* What you will do: What lines of the material below hold the string "substituted"? Copy them out.
BEGIN
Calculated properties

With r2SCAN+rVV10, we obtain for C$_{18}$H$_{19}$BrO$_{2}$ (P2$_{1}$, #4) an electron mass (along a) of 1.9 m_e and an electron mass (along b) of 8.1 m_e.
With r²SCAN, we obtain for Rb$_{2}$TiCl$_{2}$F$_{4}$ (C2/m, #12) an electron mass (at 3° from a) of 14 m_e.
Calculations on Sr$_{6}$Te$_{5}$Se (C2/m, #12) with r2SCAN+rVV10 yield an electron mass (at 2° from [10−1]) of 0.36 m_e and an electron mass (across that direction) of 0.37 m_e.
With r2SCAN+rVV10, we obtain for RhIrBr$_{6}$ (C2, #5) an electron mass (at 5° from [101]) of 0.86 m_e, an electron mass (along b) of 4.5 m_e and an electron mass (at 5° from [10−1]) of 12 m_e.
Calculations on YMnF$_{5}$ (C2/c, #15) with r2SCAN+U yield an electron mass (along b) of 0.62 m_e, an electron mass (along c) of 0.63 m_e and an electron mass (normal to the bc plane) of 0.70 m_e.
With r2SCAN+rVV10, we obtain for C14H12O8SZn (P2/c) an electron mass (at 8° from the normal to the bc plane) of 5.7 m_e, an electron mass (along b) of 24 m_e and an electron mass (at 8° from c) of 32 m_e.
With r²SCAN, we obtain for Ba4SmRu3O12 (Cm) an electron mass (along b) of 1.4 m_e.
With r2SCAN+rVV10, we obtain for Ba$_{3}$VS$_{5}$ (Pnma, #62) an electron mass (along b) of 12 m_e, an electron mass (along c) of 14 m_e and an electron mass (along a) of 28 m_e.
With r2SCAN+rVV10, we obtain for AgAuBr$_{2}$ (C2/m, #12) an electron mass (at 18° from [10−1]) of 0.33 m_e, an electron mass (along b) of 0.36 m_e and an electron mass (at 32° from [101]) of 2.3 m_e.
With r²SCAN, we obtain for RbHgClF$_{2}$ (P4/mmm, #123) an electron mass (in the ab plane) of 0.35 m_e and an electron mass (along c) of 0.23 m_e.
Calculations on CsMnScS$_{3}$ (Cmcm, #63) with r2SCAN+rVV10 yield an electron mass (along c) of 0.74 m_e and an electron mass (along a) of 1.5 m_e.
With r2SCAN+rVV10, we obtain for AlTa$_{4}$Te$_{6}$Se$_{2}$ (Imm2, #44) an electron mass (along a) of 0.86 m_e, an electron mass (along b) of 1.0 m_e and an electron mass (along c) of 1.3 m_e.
END
BEGIN
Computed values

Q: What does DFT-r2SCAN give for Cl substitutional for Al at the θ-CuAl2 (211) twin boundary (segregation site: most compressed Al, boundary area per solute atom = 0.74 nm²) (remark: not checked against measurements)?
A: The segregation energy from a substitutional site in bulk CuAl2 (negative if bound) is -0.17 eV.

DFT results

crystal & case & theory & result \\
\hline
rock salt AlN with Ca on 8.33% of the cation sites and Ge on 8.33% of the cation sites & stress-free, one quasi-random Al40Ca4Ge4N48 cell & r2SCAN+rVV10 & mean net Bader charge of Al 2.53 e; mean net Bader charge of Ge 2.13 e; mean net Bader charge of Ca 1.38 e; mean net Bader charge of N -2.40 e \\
END
BEGIN
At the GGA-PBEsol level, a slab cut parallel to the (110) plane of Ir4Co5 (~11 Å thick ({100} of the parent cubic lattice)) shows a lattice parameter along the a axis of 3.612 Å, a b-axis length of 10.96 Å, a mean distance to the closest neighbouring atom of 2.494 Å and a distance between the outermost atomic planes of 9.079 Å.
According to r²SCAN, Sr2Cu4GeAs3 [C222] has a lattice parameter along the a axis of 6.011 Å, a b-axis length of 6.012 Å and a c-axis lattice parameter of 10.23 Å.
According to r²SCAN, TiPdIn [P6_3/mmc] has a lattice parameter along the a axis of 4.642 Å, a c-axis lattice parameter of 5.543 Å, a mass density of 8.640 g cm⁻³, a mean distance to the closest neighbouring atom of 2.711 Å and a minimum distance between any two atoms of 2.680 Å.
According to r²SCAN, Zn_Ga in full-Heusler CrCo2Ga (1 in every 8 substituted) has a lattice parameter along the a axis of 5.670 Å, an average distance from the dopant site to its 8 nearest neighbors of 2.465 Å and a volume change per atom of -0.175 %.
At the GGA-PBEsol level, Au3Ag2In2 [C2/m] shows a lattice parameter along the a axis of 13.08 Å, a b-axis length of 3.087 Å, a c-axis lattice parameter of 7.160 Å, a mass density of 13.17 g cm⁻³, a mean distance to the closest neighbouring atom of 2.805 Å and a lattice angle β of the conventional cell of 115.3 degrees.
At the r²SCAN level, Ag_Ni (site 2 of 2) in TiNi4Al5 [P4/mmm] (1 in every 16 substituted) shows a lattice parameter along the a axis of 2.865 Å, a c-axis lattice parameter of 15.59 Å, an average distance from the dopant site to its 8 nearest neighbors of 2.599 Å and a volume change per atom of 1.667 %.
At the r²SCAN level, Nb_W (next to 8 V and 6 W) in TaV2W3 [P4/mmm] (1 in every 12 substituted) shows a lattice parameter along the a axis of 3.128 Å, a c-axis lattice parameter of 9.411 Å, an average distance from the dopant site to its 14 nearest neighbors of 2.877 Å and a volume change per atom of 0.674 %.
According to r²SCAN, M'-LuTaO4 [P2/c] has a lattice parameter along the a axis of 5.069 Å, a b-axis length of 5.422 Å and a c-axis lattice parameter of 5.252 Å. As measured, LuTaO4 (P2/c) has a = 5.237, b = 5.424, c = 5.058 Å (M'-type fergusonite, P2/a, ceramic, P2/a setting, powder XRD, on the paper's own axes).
END
* Expected answer:
According to r²SCAN, Zn_Ga in full-Heusler CrCo2Ga (1 in every 8 substituted) has a lattice parameter along the a axis of 5.670 Å, an average distance from the dopant site to its 8 nearest neighbors of 2.465 Å and a volume change per atom of -0.175 %.
At the r²SCAN level, Ag_Ni (site 2 of 2) in TiNi4Al5 [P4/mmm] (1 in every 16 substituted) shows a lattice parameter along the a axis of 2.865 Å, a c-axis lattice parameter of 15.59 Å, an average distance from the dopant site to its 8 nearest neighbors of 2.599 Å and a volume change per atom of 1.667 %.
At the r²SCAN level, Nb_W (next to 8 V and 6 W) in TaV2W3 [P4/mmm] (1 in every 12 substituted) shows a lattice parameter along the a axis of 3.128 Å, a c-axis lattice parameter of 9.411 Å, an average distance from the dopant site to its 14 nearest neighbors of 2.877 Å and a volume change per atom of 0.674 %.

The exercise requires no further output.